*Exercise instructions*:
List every distinct email address that appears in the forum thread about patches and bootstrap testing below.

Well, before those patches can be committed, they have to survive 
bootstrap and regression testing as a whole :-)

jeff
Ilya Enkovich Oct. 10, 2014, 5:37 p.m. UTC | #5
2014-10-10 21:35 GMT+04:00 Jeff Law <law@redhat.com>:
> On 10/10/14 11:33, Uros Bizjak wrote:
>>
>> On Fri, Oct 10, 2014 at 7:29 PM, Ilya Enkovich <enkovich.gnu@gmail.com>
>> wrote:
>>>
>>> 2014-10-10 21:10 GMT+04:00 Uros Bizjak <ubizjak@gmail.com>:
>>>>
>>>> On Wed, Oct 1, 2014 at 8:57 PM, Vladimir Makarov <vmakarov@redhat.com>
>>>> wrote:
>>>>
>>>>> The problem is in code introduced by Bernd in IRA and caller-saves.c in
>>>>> 2012.  It is basically an optimization for functions returning always
>>>>> the
>>>>> same result as one argument (e.g. memcpy returning 1st argument).
>>>>>
>>>>> There are two possible solutions.  First one is to prohibit the
>>>>> optimizations when there is a parallel in SET.  Second one is to go
>>>>> deeper
>>>>> if the call result is guaranteed in the first element which is true for
>>>>> the
>>>>> patch.

*Supplied entries*:
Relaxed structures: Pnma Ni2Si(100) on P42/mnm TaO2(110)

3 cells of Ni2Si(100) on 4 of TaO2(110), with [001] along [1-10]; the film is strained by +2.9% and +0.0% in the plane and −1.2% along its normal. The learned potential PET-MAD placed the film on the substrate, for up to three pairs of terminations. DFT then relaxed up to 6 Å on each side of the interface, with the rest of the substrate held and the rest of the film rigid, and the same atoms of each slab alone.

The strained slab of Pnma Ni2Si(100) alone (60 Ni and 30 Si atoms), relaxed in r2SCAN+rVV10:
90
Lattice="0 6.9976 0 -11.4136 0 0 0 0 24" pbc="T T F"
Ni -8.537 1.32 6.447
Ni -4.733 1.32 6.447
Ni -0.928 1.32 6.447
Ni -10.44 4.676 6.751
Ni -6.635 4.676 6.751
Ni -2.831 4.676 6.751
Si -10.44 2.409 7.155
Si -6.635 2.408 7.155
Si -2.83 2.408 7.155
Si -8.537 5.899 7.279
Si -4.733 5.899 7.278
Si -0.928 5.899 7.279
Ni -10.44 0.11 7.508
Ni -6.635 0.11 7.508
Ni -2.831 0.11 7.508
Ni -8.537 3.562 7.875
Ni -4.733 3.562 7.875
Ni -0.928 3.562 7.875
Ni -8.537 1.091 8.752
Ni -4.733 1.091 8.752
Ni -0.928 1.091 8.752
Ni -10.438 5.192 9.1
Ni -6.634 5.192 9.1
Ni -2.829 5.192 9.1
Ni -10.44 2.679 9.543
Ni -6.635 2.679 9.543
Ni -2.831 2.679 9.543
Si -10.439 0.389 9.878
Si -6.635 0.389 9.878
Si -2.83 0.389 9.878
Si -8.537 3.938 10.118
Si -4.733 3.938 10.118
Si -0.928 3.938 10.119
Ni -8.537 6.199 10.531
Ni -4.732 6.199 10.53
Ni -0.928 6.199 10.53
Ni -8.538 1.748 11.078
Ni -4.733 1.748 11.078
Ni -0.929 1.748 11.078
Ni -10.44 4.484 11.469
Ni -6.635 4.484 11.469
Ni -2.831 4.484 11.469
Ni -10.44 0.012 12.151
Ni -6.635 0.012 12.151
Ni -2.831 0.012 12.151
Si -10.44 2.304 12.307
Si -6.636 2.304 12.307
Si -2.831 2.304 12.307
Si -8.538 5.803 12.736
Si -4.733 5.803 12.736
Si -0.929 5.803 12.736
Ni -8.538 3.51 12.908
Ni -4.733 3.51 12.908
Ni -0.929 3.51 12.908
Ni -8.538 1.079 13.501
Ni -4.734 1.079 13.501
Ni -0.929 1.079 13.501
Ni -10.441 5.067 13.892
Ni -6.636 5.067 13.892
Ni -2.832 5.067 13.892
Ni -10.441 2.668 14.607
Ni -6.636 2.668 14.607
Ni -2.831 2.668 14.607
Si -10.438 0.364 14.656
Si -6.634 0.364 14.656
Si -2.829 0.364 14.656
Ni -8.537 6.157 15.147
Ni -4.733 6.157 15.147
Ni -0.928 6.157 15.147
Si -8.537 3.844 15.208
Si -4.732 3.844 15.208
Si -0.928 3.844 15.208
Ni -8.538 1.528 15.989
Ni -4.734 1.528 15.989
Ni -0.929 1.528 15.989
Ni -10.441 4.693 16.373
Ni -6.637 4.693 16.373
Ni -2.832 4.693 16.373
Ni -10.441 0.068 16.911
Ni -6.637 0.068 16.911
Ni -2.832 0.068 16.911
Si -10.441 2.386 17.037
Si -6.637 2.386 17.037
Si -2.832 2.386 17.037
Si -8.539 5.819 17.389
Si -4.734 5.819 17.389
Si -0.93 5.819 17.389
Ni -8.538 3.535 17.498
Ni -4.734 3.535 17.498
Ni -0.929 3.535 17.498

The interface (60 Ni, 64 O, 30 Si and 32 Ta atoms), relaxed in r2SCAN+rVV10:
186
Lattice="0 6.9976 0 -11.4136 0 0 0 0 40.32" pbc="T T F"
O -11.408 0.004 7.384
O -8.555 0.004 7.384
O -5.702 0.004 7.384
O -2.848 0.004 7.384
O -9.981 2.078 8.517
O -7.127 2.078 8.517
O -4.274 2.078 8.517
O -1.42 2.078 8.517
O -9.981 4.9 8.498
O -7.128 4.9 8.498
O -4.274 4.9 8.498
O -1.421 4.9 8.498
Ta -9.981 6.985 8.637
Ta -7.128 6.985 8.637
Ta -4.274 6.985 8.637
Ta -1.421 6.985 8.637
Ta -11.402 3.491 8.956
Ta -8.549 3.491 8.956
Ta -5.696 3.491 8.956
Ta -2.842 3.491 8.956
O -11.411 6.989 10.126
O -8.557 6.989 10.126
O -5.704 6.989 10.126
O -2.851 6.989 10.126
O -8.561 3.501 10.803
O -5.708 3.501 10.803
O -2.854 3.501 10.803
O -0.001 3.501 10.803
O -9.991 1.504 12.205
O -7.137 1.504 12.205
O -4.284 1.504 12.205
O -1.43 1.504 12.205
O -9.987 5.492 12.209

---

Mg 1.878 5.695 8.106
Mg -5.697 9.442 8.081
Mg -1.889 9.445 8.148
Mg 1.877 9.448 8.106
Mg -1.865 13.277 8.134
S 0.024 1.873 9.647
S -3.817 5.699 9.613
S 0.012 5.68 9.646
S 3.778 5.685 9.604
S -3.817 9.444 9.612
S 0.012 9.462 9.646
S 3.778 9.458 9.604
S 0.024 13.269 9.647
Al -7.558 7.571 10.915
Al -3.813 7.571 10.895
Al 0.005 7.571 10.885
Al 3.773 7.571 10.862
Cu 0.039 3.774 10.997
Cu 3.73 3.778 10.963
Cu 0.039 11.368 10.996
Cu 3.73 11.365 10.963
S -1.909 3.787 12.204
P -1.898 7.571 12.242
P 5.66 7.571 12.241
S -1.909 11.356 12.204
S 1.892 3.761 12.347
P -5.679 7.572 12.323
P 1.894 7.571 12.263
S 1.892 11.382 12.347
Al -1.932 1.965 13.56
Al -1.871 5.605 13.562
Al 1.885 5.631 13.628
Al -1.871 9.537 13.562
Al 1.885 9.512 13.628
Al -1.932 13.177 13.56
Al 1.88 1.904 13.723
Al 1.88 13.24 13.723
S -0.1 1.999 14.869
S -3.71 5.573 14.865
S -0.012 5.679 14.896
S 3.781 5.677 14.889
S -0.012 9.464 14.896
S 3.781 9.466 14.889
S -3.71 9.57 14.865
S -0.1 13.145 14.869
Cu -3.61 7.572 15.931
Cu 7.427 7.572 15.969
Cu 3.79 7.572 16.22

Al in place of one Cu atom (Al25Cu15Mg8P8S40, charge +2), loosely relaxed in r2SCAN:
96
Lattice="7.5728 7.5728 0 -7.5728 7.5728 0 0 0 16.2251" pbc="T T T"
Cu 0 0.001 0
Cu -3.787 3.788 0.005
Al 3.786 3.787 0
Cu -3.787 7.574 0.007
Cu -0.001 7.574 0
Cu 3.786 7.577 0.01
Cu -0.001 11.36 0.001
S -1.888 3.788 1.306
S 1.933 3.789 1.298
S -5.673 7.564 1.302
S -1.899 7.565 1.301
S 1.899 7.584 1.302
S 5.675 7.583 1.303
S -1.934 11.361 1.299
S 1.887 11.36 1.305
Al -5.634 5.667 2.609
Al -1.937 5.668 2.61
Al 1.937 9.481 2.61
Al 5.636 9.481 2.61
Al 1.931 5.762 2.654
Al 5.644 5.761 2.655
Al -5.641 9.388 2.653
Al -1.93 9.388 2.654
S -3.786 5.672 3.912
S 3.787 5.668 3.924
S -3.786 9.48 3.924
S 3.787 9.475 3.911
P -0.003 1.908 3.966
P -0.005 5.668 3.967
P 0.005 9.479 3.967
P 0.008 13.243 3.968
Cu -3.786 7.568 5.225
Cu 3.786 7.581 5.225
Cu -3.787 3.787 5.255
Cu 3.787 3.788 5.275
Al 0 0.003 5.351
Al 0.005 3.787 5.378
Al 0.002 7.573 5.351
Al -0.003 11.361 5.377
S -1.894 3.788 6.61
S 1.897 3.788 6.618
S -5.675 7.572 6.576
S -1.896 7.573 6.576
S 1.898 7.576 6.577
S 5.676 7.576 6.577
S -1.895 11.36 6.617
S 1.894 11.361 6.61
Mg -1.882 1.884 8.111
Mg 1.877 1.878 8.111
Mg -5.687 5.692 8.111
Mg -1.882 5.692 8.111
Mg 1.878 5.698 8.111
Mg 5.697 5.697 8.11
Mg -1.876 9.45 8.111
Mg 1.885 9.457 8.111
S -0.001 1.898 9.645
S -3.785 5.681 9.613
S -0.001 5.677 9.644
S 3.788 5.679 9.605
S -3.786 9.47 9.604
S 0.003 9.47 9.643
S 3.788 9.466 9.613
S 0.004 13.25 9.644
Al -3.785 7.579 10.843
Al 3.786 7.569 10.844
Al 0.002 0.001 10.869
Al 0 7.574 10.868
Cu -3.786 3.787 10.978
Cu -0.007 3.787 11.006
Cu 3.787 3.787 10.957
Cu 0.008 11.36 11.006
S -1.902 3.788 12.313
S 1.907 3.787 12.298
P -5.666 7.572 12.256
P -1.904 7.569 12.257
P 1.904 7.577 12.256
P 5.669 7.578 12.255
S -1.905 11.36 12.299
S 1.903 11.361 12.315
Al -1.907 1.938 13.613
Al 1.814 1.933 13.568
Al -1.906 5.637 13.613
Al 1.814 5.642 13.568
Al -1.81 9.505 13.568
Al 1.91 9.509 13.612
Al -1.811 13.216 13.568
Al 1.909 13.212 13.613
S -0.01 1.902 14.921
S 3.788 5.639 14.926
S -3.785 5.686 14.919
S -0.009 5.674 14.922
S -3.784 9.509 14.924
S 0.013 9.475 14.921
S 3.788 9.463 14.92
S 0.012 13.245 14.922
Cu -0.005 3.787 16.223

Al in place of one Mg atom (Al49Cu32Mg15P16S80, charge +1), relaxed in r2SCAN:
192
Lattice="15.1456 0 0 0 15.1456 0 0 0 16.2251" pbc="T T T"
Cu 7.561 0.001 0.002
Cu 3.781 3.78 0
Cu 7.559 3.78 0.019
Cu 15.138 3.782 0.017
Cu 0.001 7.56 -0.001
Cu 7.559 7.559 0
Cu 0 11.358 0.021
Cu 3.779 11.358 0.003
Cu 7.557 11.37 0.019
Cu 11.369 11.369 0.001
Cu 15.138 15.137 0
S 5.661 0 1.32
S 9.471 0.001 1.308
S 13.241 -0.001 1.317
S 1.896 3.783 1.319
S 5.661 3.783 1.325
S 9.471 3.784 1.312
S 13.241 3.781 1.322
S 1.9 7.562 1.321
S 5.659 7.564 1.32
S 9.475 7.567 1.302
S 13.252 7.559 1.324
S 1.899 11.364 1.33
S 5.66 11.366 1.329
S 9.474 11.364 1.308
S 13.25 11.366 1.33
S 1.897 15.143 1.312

*Solved problem*:
law@redhat.com
enkovich.gnu@gmail.com
ubizjak@gmail.com
vmakarov@redhat.com